If our interpretation is correct, the projection on the second bissector of the graph will be a good proxy for the overall level of the player. The best players will be found on the top left area while the weaker ones will be found on the bottom right of the graph. There are many ways to check this, for example looking at the projection of the modalities of the variable “overall”. As expected, “overall_4” is found on the top-left corner and “overall_1” on the bottom-right corner. Also, on the graph of the supplementary variables, we observe that “Ligue 1” (first division of the french league) is on the top-left area while “Ligue 2” (second division) lies on the bottom-right area.

With only these two axes interpreted there are plenty of fun things to note:

Left wingers seem to have a better overall level than right wingers (if someone has an explanation for this I’d be glad to hear it!)

Age is irrelevant to explain the level of a player, except for the younger ones who are in general weaker.

Modalities that are most representative of the third axis are technical weaknesses: the players with the lower technical abilities (dribbling, ball control, etc.) are on the end of the axis while the players with the highest grades in these abilities tend to be found at the center of the axis:

We note with the help of the supplementary variables, that midfielders have the highest technical abilities on average, while strikers (ST) and defenders (CB, LB, RB) seem in general not to be known for their ball control skills.

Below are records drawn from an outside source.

Crystal	Space group	System	Theory	Work function [eV]
Sc2HfN3	P-3m1	(10-12) surface	r2SCAN+rVV10	2.08
IrY3O	Cmcm	(010) face	r²SCAN	3.12
Ga2CoFe4	R-3m	(11-20) face	r²SCAN	4.67
Al3Zn3Sr4Si17	R3c	(11-20) face	r²SCAN	3.60
Cu11Ti16P16S8	P-3m1	(0001) face	r²SCAN	4.09
PtCo	Cmcm	(111) face	r²SCAN	5.10
NaHfPd6	P4/mmm	(100) surface	r²SCAN	3.39
Zr2W3Re	R-3m	(10-11) surface	r²SCAN	2.96
Ni3MgB	Pm-3m	(110) face	r2SCAN+rVV10	4.46
AlCo4Fe	C2/m	(101) face	r²SCAN	4.79
ScBa2LiSi2	P-4m2	(001) face	r2SCAN+rVV10	1.95
CsCl-type IrY	-	(110) face	r²SCAN	3.74
OsLa	P6_3/mmc	(10-10) face	LDA	2.53
Pd6Sr2Si	R-3m	(11-23) face	r²SCAN	3.46
Pd3Ni	P4/nmm	(104) face	r²SCAN	5.05
Ta17C9N10	C2/m	(20-3) face	r²SCAN	3.68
Simulation summary

| compound | space group | method | result | experiment |
|---|---|---|---|---|
| BaCrO4 | Pnma | HSE06+D3 | calculated band gap E_g 4.56 eV | band gap 2.6 eV |
| antiferroelectric orthorhombic PbHfO₃ | - | RPBE | shear modulus (isotropic average) 63.9 GPa; isotropic Young's modulus 158 GPa; effective isotropic Poisson ratio 0.234; C11 146 GPa; C12 50.8 GPa; C13 45.0 GPa | - |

Computed values

| Formula | Space group | System | Theory | Remark | Result |
|---|---|---|---|---|---|
| AuGdOSe | #129 | - | DFT (PBEsol) | - | calculated density 10.44 g/cm³; average nearest-neighbor distance ⟨d$_{NN}$⟩ 2.529 angstrom; unit cell dimension a 3.929 angstrom; lattice parameter c 9.263 angstrom; ⟨d⟩ from the Au site to its 8 NNs 2.786 angstrom |
| Ga$_4$Ca$_5$Ge | #123 | - | DFT (PBEsol) | - | formation enthalpy -0.5 eV/atom |
| Rh7Zn | Fm-3m | - | v2-sregTM | doubtful | DOS within ~0.2 eV of E$_F$ 1.165 states/eV per atom |
| GaAg$_2$Au$_2$ | #127 | -1% uniaxial deformation along [110] | MACE-MPA-0 (machine-learned potential) | - | elastic strain energy 0.401 meV/atom; uniaxial tensile stress (negative in compression) -0.670 GPa |
| MnGa2 | P4/mmm | - | PET-OMat-S (machine-learned potential) | - | formation enthalpy -0.2 eV/atom |
| ScGaIn$_4$As$_6$ | #25 | - | hybrid DFT (HSE06) | - | calculated bandgap 1.0 eV |
| AgRh$_3$La$_2$ | #166 | - | PET-MAD-S 1.6 (machine-learned potential) | - | incompressibility 115 GPa |
| CoRu$_3$MoTi$_3$ | #99 | - | DFT (r2SCAN) | - | net magnetization 0.3 Bohr magnetons per atom |
| Al$_3$Ru$_4$Nb | #65 | -0.8% isotropic strain within the (100) plane | HISS | - | DOS within ~0.2 eV of E$_F$ 0.206 states/eV per atom |
| TiMgN$_2$ | #166 | - | SevenNet-0 (machine-learned potential) | - | formation enthalpy -1.4 eV/atom |
| AgBaPO$_4$ | #113 | - | B3LYP | doubtful: it includes the strain energy of another functional's geometry | E − E(I$\bar{4}$ ordering) 62.87 meV/atom |
| AlAu$_3$Sr$_2$Ge$_4$ | #115 | uniaxial ε_[001] = +1.6%, ε$_⊥$ = 0 | DFT (r2SCAN) | - | DOS within ~0.2 eV of E$_F$ 0.290 states/eV per atom |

Computed values

CuAu-ordered InGaP2 (-1% uniaxial strain along [001]) was studied in r2SCAN meta-GGA, where its lattice constant a equals 4.015 Å, its lattice constant c equals 5.656 Å, its density equals 4.489 g/cm³, its mean distance to the nearest neighbour equals 2.423 Å, its shortest distance from Ga to its first shell of neighbours equals 2.388 Å and its longest distance from Ga to its first shell of neighbours equals 2.388 Å.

First-principles data

Compound & Space group & Case & Theory & Theoretical smallest direct gap [eV] & measured \\
\hline
ordered HfS$_{1.25}$Se$_{0.75}$ & Cm & - & r²SCAN+D3(BJ) & 1.138 & - \\
(0 0 1)-oriented ordered Sn$_{0.5}$Ge$_{0.5}$O$_{2}$ surface & P2$_{1}$/c & film 7.4 angstroms in thickness & RPBE & 0.906 & - \\
(11-20)-oriented Cu1 Sb1 Sr1 surface & P6$_{3}$/mmc & film 4.5 angstroms in thickness & PBEsol & 1.140 & - \\
Cu2 O1 & Pn-3m & - & PBE+rVV10L & 0.544 & band gap = 2.17 eV (cuprite) \\
ordered GaTe$_{0.25}$Se$_{0.75}$ & P2/m & sheet, layer number N = 1 & HSEsol & 2.389 & - \\
(11-20)-oriented ordered Cd$_{0.5}$Zn$_{0.5}$Te surface & P3m1 & film 11.0 angstroms in thickness & LDA & 1.598 & - \\
(11-20)-oriented Al1 Ga2 P3 surface & P3m1 & film 7.7 angstroms in thickness & PBE+D3 & 1.626 & - \\
C & Fd-3m & - & r2SCAN & 5.861 & smallest direct gap = 7.02 eV (diamond, single crystal, 295 K, reflectance) \\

DFT results

SG4 predicts that the (11-20) surface of BeZn3S2Se2 in R3m (3.8 Å film) has an E_vac − E_CBM of 3.0 eV.
PBEsol gives the Pt2YMg(110) surface in No. 225 (9.4 Å thick) a near-Fermi-level density of states (DOS, window half-width ≈ 0.2 eV) of 0.464 states/eV per atom.
r2SCAN predicts that In8PAs7 in R3m has a unit cell dimension a of 4.301 Å and a unit-cell parameter c of 84.27 Å.
r2SCAN+rVV10 gives the Sn3Ir2(010) surface in No. 15 (12.0 Å thick) a WF of 4.3 eV.
HISS gives the lithium sulfide(010) surface in No. 62 (9.4 Å thick) a computed electronic band gap of 4.5 eV.
PBEsol gives wolframite nickel tungstate (remark: not the ground state) a net magnetization of 0.3 μB/atom.
r2SCAN gives the point defect v_{Na}^× in Pb2IrNaO6 in No. 146 (40-atom supercell, elemental reference states) a formation energy of 3.6 eV.
r2SCAN gives Ir2CaSiGe in No. 129 a near-Fermi-level density of states (DOS, window half-width ≈ 0.2 eV) of 0.450 states/eV per atom.
HSE06 predicts that the point defect Mo_{Nb} in Cr3Nb3C in No. 227 (1 of 12 replaced) has an energy of substitution of 0.7 eV.
r2SCAN predicts that the point defect C_{B} in In2Hf4BN in No. 164 (1 of 4 replaced) has a near-Fermi-level density of states (DOS, window half-width ≈ 0.4 eV) of 0.333 states/eV per atom.
LDA gives CaS2C2O6F6 in No. 148 (remark: doubtful: it relaxed to a cell whose proportions differ from the given one's by over 8%) a V/N of 13 Å3/atom.
LDA predicts that the point defect P_{Ag}^× in a sheet of CdAg2P2S6 (33-atom supercell, elemental reference states) (remark: doubtful: it includes the strain energy of another functional's geometry) has a formation energy of 2.1 eV.
rSCAN predicts that the point defect Cu_{Cd} (site 2 of 2) in ZnCdO2 in No. 8 (x_Cu = 25%) has a total spin moment ms of the cell of 1 μ_B and a largest local magnetic moment (spin contribution) of 0.640 μ_B.
TM gives the WTaN(11-20) surface in No. 156 (6.1 Å thick) a near-Fermi-level density of states (DOS, window half-width ≈ 0.2 eV) of 0.483 states/eV per atom.
r2SCAN+rVV10 predicts that the point defect Ge_{Ti}^× in Ni6TiGe in No. 123 (periodic cell with 32 atoms) has a near-Fermi-level density of states (DOS, window half-width ≈ 0.4 eV) of 0.629 states/eV per atom.
PET-OMat-S (machine-learned potential) gives the point defect Zr_{Hf} in IrFeHf2 in No. 225 (1 of 16 replaced) an energy of substitution of 0.2 eV.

Computed values

formula, space group, case, theory, result
Ag2CuSnTe4, I-42m, "(100) surface, 15.3 Å film", HISS, calculated VBM–CBM gap 0.00 eV
Hf6MnZn5, Immm, "(001) facet, film 6.8 angstroms in thickness", vdW-DF-cx, calculated VBM–CBM gap 0.00 eV
Zr4NiCu, I422, -, DFT-PBEsol, density of states within about 0.4 eV of the Fermi energy 1.147 states/eV per atom
LaRuSbO6, P312, "(11-20) facet, film 10.5 angstroms in thickness", DFT-HSE06, mean nearest-neighbour distance 1.942 Å; height difference between the highest and lowest nuclei in the film 9.679 Å; shortest nearest-neighbor distance 1.714 Å
ZrIrSi, Pnma, "(100) facet, film 9.8 angstroms in thickness", r2SCAN+SOC, vacuum work function 4.83 eV
TaTcIrAl, F-43m, "Nb_Ta, 25% Nb doping", MN15-L, density of states within about 0.4 eV of the Fermi energy 0.070 states/eV per atom
Ba2RhNi, R3m, -, PET-OMat-S (machine-learned potential), second-order elastic constant C11 60.75 GPa; second-order elastic constant C12 20.74 GPa; second-order elastic constant C13 -0.06 GPa; second-order elastic constant C33 -0.21 GPa; second-order elastic constant C44 -0.02 GPa
U2SbN2, I4/mmm, "(101) surface, 3.6 Å film", DFT-PBEsol, vacuum work function 2.62 eV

Now we see why we chose to make the variables categorical instead of quantitative. If we had kept the orginal variables (quantitative) and performed a PCA on the data, the projections would have kept the orders for each variable, unlike what happens here for axis 3. And after all, isn’t it better like this? Ordering players according to their technical skills isn’t necessarily what you look for when analyzing the profiles of the players. Football is a very rich sport, and some positions don’t require Messi’s dribbling skills to be an amazing player!

Mathieu Valbuena

Now we add the data for a new comer in the French League, Mathieu Valbuena (actually Mathieu Valbuena arrived in the French League in August of 2015, but I warned you that the data was a bit old ;)). We’re going to compare Mathieu’s profile (as a supplementary individual) to the other players, using our data analysis.

Last two lines produce the graphs with Mathieu Valbuena on axes 1 and 2, then 2 and 3:

So, Mathieu Valbuena seems to have good offensive skills (left part of the graph), but he also has a good overall level (his projection on the second bissector is rather high). He also lies at the center of axis 3, which indicates he has good technical skills. We should thus not be surprised to see that the positions that suit him most (statistically speaking of course!) are midfield positions (CAM, LM, RM). With a few more lines of code, we can also find the French league players that have the most similar profiles:

And we get: Ladislas Douniama, Frédéric Sammaritano, Florian Thauvin, N’Golo Kanté and Wissam Ben Yedder.

There would be so many other things to say about this data set but I think it’s time to wrap this (already very long) article up 😉 Keep in mind that this analysis should not be taken too seriously! It just aimed at giving a fun tutorial for students to discover R, FactoMineR and data analysis.